| Task requirements |
Check each line of the data for "imaginary", and copy the ones that have it.

| Data provided |
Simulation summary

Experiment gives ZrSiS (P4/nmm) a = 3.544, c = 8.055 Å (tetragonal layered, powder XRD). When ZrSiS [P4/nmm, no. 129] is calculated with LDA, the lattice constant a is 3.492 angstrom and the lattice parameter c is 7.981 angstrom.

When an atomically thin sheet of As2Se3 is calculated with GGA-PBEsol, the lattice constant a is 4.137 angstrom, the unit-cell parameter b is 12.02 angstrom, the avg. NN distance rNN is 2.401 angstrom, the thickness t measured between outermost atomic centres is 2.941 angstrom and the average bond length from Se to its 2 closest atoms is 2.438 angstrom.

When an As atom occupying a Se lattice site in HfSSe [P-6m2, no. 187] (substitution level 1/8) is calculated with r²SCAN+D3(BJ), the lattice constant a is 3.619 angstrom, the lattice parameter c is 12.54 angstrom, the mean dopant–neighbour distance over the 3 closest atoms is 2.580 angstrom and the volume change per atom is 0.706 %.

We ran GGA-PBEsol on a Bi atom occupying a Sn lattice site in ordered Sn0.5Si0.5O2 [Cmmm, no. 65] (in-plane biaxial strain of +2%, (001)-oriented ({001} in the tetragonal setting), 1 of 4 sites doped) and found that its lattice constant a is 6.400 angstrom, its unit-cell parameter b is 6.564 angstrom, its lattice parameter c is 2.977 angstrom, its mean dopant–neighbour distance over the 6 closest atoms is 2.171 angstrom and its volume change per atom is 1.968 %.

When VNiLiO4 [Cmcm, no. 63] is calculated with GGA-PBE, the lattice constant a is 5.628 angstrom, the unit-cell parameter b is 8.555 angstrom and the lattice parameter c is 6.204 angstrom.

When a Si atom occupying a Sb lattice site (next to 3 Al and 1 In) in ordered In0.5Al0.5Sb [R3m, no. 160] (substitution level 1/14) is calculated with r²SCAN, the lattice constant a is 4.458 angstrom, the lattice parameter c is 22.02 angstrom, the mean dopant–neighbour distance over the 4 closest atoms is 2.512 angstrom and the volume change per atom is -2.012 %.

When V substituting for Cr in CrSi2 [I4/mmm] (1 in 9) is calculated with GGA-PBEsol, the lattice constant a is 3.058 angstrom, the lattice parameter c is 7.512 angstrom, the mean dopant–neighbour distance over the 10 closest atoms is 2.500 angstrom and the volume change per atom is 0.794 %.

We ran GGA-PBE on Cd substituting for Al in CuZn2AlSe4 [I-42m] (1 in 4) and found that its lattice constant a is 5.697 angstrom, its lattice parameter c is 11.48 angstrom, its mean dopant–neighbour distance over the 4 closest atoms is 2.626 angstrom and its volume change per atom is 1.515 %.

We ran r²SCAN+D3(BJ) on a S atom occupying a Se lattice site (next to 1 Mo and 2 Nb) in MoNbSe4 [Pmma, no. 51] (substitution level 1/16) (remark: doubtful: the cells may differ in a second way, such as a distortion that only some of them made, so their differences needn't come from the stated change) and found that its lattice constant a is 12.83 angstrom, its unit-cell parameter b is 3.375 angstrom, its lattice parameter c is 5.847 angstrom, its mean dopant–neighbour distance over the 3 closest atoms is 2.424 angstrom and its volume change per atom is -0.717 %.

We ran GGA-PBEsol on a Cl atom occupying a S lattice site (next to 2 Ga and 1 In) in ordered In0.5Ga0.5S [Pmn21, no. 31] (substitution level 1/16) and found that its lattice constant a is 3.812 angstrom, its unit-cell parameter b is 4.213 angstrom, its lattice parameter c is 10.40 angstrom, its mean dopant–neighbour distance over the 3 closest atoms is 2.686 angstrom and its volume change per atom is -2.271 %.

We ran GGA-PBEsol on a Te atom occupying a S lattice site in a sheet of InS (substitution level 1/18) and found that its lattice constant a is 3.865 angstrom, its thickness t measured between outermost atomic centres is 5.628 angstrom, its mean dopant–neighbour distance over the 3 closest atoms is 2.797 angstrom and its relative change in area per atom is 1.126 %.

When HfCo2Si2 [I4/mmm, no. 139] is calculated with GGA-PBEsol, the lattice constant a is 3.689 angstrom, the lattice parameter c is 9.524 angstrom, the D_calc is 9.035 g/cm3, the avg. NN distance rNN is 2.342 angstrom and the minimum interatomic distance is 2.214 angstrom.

==

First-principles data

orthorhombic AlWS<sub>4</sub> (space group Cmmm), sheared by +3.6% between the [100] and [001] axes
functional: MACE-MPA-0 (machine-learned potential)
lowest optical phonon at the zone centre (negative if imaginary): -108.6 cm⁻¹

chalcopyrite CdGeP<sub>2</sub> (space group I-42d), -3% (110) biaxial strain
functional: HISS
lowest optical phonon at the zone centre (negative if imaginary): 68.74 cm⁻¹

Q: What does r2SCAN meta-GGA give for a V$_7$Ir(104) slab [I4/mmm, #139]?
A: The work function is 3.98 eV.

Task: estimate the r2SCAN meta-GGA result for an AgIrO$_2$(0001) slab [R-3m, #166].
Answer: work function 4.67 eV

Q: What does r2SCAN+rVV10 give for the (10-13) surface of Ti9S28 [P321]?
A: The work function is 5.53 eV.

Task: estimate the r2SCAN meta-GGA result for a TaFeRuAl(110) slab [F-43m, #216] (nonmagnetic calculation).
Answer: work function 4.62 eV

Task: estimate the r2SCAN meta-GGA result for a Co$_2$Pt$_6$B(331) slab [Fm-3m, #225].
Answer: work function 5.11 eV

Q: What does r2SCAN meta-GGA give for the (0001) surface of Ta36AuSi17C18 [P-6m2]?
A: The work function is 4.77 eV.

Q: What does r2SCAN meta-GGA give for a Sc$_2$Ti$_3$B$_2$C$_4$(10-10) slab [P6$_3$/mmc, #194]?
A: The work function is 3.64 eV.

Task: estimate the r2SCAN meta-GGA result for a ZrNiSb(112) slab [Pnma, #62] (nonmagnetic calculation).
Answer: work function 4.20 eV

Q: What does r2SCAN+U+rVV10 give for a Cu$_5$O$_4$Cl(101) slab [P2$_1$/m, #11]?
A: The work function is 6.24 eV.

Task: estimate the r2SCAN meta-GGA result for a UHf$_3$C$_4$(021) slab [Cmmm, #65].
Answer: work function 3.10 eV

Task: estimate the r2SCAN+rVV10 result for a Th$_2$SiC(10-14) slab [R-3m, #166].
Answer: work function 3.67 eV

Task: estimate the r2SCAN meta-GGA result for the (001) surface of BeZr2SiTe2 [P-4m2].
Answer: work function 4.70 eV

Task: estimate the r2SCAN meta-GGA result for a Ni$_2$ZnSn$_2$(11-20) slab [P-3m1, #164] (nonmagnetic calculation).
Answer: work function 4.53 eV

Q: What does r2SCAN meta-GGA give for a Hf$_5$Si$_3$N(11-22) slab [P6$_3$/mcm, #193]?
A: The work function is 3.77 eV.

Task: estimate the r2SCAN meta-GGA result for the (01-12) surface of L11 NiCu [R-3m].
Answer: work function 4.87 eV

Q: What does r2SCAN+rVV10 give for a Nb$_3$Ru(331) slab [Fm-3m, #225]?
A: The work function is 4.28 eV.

--

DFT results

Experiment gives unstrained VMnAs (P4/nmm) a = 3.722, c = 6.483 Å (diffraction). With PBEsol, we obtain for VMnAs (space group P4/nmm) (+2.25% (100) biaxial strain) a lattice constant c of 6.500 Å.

| Response |
lowest optical phonon at the zone centre (negative if imaginary): -108.6 cm⁻¹
lowest optical phonon at the zone centre (negative if imaginary): 68.74 cm⁻¹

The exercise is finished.